For more information about appendices, please see the Thesis Template Instructions.
Note: Signatures, personal phone numbers, or personal email addresses (ones that contains part of a person’s name) must be redacted from your thesis. This means that the text is fully removed, and cannot be copied & pasted out of the document.
If including copyrighted materials as appendices, see Copyright at SFU.
Materials included in appendices
Examples of material included in appendices are as follows--also refer to Formatting Help.
- interview questions
- participant letters / forms
- surveys / questionnaires (if not your own work, these require copyright permission)
- supplemental tables / figures / graphs / image
Supplementary material or research data files
Supplementary material or research data files associated with your thesis can also be uploaded to your library submission record. We recommend publishing such files to Summit (the SFU Research Repository) as they will be available alongside your thesis. This is preferred to hosting such files externally or on personal cloud storage.
If you are including supplementary material or research data files in your submission, you must include an appendix within your thesis document which contains an overall description of the supplementary material or research data files, authorship credits, and file name(s). This assists in “linking” your thesis document to any additional files, as well as providing further information and context about the file(s). The maximum file size for each file is 2GB. If you have a larger file size, please contact data-services@sfu.ca.
Appendix examples:
Note: if your Ethics approval requires that supplementary material or research data files be destroyed after a certain period, then such files cannot be published to Summit (the SFU Research Repository). Please contact data-services@sfu.ca to identify other possible solutions in this case.

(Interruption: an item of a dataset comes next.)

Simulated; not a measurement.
{"formula": "La5Si2Te", "space_group": "I4/mcm", "property": "Bader charges", "method": {"name": "r²SCAN, with Bader's analysis of the density", "program": "our DFT code", "known_error": "In our tests on over 100 crystals, our DFT code's and VASP's mean charges of an element differed by 0.01 e in the median, and by about 0.3 e at most, in perchlorates, where our DFT code's match a calculation with all the electrons."}, "notes": ["Sites are numbered by element in the order of the structure's list, and are given only where an element's atoms differ by 0.05 e or more.", "A Bader charge is not an oxidation state: in a salt it's usually smaller, and in an alloy it also counts how the atoms share the space.", "Our own script averages the atoms' charges, and gives any maximum of the density on a bond between two like atoms of a non-metal or metalloid to those atoms.", "Electrons between the atoms, as in an electride, count as an atom's unless the density has a maximum there.", "The values leave out spin–orbit coupling.", "The remaining notes are on the crystal's structure and ground state.", "r²SCAN can give a metal moments that are too large, or that the real one lacks, and can choose the wrong order."], "caution": "The crystal's structure or ground state is in some doubt; see the notes after the results.", "structure": {"cell": {"a": 8.098, "c": 14.737}, "sites": [["La", "4c", 0, 0, 0], ["La", "16l", 0.1698, 0.6698, 0.1373], ["Si", "8h", 0.3817, 0.8817, 0], ["Te", "4a", 0, 0, 0.25]], "relaxed_in": "r²SCAN", "starting_structure": "a calculated one from the Alexandria database"}, "values": {"mean_charges_e": {"La": 1.0, "Si": -1.71, "Te": -1.57}, "charges_of_unlike_sites_e": {"La1": 0.92, "La2": 1.02}, "mean_basin_volumes_Å3": {"La": 28.2, "Si": 29.9, "Te": 40.9}}, "ground_state": {"method": "r²SCAN", "program": "our DFT code", "energy_above_hull_meV_per_atom": 42, "magnetic_order": "ferromagnetic"}, "notes_on_the_results": {"notes": ["The remaining notes are on the crystal's structure and ground state.", "Started from a learned potential's guess instead, DFT relaxes the crystal into another form, with space group I4/mcm and 30.65 Å³ per atom, which is 8 meV per atom lower, and which the energy above the hull doesn't count."]}, "run_times": {"this_property": ["Our DFT code, r²SCAN single point with Bader charges (16 atoms, 200 k-points, spin-polarised): 1.8 min on 16 vCPUs (Intel Xeon)."]}}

Accepted supplementary material or research data file types:
aac, cif, csv, docx, dta, epub, exe, gdb, geojson, gif, iso, jp2, jpg, jpeg, json, kml, kmz, las, mp3, mp4, mpv, odt, pdf, png, pptx, py, qgs, qgz, r, rar, rmd, rtf, shp, tex, tif, tiff, txt, wav, xlsx, zip
It is recommended to use the best file formats to allow for data files to be openly accessible for the long term, so that they remain usable through software upgrades and changes in the computing environment. See the Research Data Management (RDM) website for more information about the handling and organization of data during your research.
Order of appendices
Appendices appear in the order in which they are introduced in the text.
Appendix headings
You may include one appendix or a number of appendices.
If you have more than one appendix, you would letter each accordingly (i.e., Appendix A, Appendix B, etc.). Write your appendix headings in the same manner as your chapter headings.
Formatting help
- Transfer the text and re-format using the template styles as necessary, or
- Convert the documents into images and insert them into your document, one image per page.